## Assigned task
List every musical work named in the text about the ARC Ensemble's performance, giving the composer of each as first named there.

## Text
Tines, it seemed, came to provide breathing room for an ARC otherwise engaged with Mario Castelnuovo-Tedesco’s Piano Quintet No. 1 and George Enescu’s Piano Quartet No. 1. Tines sang Chansons de Don Quichotte of Jacques Ibert between the two works in the first half. His comparatively brief ought to have invited at least one encore, but it did not.

Shiffman’s introductory remarks suggested further matchmaking, that being of the two mammoth instrumental works. Recalling Romanian Enescu’s move to Paris and Italian Castelnuovo-Tedesco’s move to Hollywood, both composers could be entwined with ARC’s activities in researching and recovering a “corpus of suppressed music.” 

Understanding Shiffman’s comments and programming challenged, as did some of the logic of his juxtapositions. Could the afternoon become a teachable moment? To that end, we further learned from the Festival booklet: “The ARC Ensemble comprises the senior faculty of Royal Conservatory’s Glenn Gould School in Toronto, with special guests drawn from the organization’s most accomplished students and alumni.”

## Material provided
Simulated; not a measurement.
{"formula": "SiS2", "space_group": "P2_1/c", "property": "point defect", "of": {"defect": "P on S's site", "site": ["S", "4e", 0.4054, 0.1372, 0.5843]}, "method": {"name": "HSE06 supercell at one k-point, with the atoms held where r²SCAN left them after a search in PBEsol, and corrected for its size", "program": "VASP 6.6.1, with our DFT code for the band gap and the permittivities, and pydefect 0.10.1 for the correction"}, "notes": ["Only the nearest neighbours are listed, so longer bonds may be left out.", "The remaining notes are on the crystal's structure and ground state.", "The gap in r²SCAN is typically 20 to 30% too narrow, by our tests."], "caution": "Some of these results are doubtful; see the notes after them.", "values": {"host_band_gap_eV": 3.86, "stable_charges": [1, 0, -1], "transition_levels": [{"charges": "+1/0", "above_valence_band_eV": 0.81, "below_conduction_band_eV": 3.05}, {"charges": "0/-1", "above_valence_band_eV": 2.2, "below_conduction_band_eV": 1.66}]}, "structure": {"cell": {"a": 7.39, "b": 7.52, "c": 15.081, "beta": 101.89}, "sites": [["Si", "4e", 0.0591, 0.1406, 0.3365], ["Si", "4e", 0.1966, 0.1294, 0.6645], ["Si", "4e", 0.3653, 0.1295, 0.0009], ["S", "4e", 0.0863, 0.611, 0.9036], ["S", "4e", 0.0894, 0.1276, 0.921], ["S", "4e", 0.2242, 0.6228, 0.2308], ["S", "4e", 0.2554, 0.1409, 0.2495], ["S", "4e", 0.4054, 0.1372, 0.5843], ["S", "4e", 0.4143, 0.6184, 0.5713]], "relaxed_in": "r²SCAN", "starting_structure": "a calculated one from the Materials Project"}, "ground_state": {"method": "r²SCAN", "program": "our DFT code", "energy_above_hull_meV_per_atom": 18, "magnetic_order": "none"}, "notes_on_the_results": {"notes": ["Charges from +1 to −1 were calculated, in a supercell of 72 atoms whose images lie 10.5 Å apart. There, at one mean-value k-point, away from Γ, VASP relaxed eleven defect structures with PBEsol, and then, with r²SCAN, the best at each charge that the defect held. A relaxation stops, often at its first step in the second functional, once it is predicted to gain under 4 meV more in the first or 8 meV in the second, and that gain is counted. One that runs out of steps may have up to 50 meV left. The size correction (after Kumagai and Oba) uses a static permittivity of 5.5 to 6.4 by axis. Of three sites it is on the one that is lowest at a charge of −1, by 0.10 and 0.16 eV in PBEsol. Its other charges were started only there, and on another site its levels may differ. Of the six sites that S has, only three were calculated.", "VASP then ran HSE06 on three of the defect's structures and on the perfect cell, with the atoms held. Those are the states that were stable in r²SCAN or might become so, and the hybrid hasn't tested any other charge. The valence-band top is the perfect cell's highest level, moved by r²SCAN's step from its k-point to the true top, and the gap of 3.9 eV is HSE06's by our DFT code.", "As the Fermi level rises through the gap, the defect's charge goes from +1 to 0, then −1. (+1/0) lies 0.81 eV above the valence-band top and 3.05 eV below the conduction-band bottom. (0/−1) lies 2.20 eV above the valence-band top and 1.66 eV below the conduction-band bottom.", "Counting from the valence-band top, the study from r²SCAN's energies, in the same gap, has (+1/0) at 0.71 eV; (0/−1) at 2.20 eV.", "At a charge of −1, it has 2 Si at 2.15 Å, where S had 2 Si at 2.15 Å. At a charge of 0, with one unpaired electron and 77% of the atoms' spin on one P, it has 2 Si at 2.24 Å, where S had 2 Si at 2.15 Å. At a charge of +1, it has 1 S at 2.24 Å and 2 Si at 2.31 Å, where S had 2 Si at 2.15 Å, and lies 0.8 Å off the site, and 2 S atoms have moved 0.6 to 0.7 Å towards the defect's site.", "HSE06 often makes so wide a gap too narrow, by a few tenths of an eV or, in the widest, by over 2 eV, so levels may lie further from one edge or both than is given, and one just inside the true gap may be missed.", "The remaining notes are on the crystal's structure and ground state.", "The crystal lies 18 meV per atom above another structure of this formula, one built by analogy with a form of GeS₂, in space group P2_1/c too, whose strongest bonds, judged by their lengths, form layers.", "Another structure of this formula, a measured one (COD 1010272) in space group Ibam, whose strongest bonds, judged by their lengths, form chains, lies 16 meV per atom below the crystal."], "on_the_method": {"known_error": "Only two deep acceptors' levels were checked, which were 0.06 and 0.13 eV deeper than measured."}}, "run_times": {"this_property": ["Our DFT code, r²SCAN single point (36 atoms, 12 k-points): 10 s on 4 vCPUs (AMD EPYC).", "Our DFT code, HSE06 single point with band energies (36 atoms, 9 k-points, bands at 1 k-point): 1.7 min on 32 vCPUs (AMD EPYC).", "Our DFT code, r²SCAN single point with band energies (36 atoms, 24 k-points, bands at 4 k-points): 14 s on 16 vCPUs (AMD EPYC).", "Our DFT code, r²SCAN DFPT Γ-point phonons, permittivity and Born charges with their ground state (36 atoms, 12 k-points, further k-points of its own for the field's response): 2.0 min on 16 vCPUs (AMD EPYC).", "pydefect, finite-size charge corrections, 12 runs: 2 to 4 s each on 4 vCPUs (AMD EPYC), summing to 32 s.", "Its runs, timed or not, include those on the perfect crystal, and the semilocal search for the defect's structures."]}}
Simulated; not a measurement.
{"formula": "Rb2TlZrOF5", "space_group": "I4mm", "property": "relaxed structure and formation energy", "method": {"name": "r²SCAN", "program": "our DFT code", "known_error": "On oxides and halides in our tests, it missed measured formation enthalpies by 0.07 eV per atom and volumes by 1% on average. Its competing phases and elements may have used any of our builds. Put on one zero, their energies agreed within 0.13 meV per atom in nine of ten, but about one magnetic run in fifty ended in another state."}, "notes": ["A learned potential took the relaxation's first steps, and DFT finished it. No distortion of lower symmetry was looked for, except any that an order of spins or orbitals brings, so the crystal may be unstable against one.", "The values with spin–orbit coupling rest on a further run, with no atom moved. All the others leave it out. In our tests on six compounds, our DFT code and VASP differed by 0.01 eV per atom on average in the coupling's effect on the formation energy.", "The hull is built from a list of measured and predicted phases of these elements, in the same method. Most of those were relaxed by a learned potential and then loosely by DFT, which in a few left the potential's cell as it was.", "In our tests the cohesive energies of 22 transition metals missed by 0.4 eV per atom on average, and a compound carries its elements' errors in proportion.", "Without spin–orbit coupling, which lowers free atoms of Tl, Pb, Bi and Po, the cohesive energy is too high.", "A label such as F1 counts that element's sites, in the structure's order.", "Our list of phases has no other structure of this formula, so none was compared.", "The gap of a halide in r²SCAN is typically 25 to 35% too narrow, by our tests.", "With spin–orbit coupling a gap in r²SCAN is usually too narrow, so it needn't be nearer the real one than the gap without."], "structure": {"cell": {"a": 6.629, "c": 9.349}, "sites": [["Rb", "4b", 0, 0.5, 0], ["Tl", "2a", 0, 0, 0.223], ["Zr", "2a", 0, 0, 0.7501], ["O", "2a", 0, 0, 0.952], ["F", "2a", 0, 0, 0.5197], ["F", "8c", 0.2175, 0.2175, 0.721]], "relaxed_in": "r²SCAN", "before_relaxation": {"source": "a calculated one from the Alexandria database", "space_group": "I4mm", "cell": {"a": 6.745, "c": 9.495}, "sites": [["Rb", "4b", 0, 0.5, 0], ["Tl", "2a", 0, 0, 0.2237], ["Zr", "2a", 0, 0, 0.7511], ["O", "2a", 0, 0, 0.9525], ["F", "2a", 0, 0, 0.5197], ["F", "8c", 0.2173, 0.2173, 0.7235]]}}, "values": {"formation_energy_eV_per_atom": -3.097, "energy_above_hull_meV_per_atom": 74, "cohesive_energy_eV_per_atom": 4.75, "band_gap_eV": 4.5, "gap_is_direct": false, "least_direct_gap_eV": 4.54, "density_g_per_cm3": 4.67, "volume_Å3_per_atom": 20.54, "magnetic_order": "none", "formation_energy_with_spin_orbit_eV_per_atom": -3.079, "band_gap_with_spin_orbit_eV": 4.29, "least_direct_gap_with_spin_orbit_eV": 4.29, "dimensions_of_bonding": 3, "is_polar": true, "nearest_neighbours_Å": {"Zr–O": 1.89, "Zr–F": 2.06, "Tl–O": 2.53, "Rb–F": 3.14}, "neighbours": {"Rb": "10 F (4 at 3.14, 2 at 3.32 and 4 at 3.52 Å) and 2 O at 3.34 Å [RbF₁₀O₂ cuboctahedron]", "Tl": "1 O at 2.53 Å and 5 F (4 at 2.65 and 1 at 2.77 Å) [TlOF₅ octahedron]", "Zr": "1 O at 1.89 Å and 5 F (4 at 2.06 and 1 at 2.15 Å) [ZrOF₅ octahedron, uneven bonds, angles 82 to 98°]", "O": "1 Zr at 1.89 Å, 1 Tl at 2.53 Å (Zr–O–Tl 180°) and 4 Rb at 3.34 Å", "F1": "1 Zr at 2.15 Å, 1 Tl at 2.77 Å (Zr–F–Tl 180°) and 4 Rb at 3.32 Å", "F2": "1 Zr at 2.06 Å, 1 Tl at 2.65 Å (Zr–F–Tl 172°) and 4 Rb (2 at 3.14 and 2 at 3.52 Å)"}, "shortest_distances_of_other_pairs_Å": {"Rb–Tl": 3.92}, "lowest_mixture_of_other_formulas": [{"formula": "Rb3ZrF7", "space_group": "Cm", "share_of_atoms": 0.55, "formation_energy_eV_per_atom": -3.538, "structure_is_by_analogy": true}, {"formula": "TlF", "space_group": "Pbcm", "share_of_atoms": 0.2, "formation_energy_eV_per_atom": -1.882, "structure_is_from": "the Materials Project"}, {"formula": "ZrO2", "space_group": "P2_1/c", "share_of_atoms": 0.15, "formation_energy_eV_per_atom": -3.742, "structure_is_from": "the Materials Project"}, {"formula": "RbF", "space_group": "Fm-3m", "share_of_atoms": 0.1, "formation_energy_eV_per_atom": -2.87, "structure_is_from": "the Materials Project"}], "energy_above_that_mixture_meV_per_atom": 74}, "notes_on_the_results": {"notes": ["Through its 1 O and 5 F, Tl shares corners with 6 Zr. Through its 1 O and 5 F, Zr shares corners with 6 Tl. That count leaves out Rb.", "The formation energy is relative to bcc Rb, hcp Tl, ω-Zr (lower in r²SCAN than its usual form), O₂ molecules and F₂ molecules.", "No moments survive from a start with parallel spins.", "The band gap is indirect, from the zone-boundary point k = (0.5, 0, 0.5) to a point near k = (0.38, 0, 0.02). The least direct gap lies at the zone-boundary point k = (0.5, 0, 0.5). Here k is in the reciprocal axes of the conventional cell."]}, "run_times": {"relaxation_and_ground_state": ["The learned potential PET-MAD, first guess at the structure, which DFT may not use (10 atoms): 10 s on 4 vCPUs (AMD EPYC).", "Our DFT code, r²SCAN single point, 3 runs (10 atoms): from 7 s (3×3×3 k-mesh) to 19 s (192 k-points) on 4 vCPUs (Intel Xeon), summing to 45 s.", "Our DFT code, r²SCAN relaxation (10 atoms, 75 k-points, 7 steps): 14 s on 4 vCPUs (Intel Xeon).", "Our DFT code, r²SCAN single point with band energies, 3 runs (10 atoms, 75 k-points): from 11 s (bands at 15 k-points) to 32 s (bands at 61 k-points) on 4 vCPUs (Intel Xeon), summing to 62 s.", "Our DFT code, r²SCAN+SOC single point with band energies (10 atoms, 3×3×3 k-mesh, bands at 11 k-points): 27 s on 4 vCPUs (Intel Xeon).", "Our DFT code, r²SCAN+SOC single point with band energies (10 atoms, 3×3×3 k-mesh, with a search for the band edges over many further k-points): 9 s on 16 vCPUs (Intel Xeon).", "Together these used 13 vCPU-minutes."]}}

## Result for this task
- Piano Quintet No. 1: Mario Castelnuovo-Tedesco
- Piano Quartet No. 1: George Enescu
- Chansons de Don Quichotte: Jacques Ibert